David Law (cartoonist)

From Wikipedia, the free encyclopedia

This is an old revision of this page, as edited by Fratrep (talk | contribs) at 13:50, 1 December 2009 (Repairing link to disambiguation page - You can help!). The present address (URL) is a permanent link to this revision, which may differ significantly from the current revision.

David "Davey" Law (1908 – April 1971) was a Scottish cartoonist best known for creating Dennis the Menace and Beryl the Peril for Dundee publishers D. C. Thomson & Co. Ltd .

Law was born and raised in Edinburgh and educated at Edinburgh College of Art. He first worked for Odhams Press as an illustrator, before moving to D. C. Thomson in the early 1930s. He drew cartoons for Thomsons newspapers like the Evening Telegraph, including a strip called The Wee Fella.

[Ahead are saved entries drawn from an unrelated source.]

{"compound": "ScCoFeGe₂", "space_group": "I-4m2, no. 119", "system": "(100) surface, 7.7 Å film", "method": "PBEsol", "remark": "doubtful", "calculated band gap [eV]": 0.00}
{"compound": "Na₅HF₄", "space_group": "C2/m, no. 12", "method": "r2SCAN", "formation energy [eV/atom]": -2.45}
{"compound": "Rh₃Sn₄", "space_group": "C2/m, no. 12", "system": "(100) surface, 6.3 Å film", "method": "r2SCAN", "mean distance to the nearest neighbour [Å]": 2.612, "distance between the film's outermost nuclei [Å]": 4.857, "shortest distance between two atoms [Å]": 2.577}
{"compound": "Y2Zn5Si", "space_group": "P21/m", "system": "neutral O interstitial, 32-atom cell, from the pure elements", "method": "PBEsol", "formation energy [eV]": -3.42}
{"compound": "SrVCoP₂", "space_group": "I-4m2, no. 119", "system": "(100) surface, 7.6 Å film", "method": "PBEsol", "mean distance to the nearest neighbour [Å]": 2.406, "distance between the film's outermost nuclei [Å]": 5.868, "shortest distance between two atoms [Å]": 2.139}
{"compound": "D024 TiPt₃", "system": "La at the Ti position (site 2 of 2), 1 in 8", "method": "HSE06", "substitution energy [eV]": 0.97}
{"compound": "Ga4PAs3", "space_group": "P3m1", "system": "neutral As vacancy (site 2 of 6), 48-atom cell, from the pure elements", "method": "HSE06", "remark": "doubtful: it includes the strain energy of another functional's geometry", "formation energy [eV]": 3.85}
{"compound": "MgScPdNi", "space_group": "F-43m", "method": "r2SCAN", "density of states within about 0.4 eV of the Fermi level [states/eV per atom]": 0.591}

His most famous creation, Dennis the Menace, first appeared in The Beano issue 452, dated 17 March 1951 - a mere five days after Hank Ketcham's identically named Dennis the Menace began syndication in the USA. Law's Dennis was a juvenile anti-hero, uncontrollable and destructive, drawn in spontaneous, edgy lines, and was an immediate hit, soon displacing Biffo the Bear on the comic's full colour front cover. Law went on to create Beryl the Peril, a similarly anarchic female character, for the Topper in 1953, and the accident-prone soldier Corporal Clott for The Dandy in 1960.

He was taken ill in 1970, and his strips were taken over by other artists, including David Sutherland on Dennis the Menace and John Dallas on Beryl the Peril. Law returned briefly to The Beano in 1971, but died in April that year, aged 63.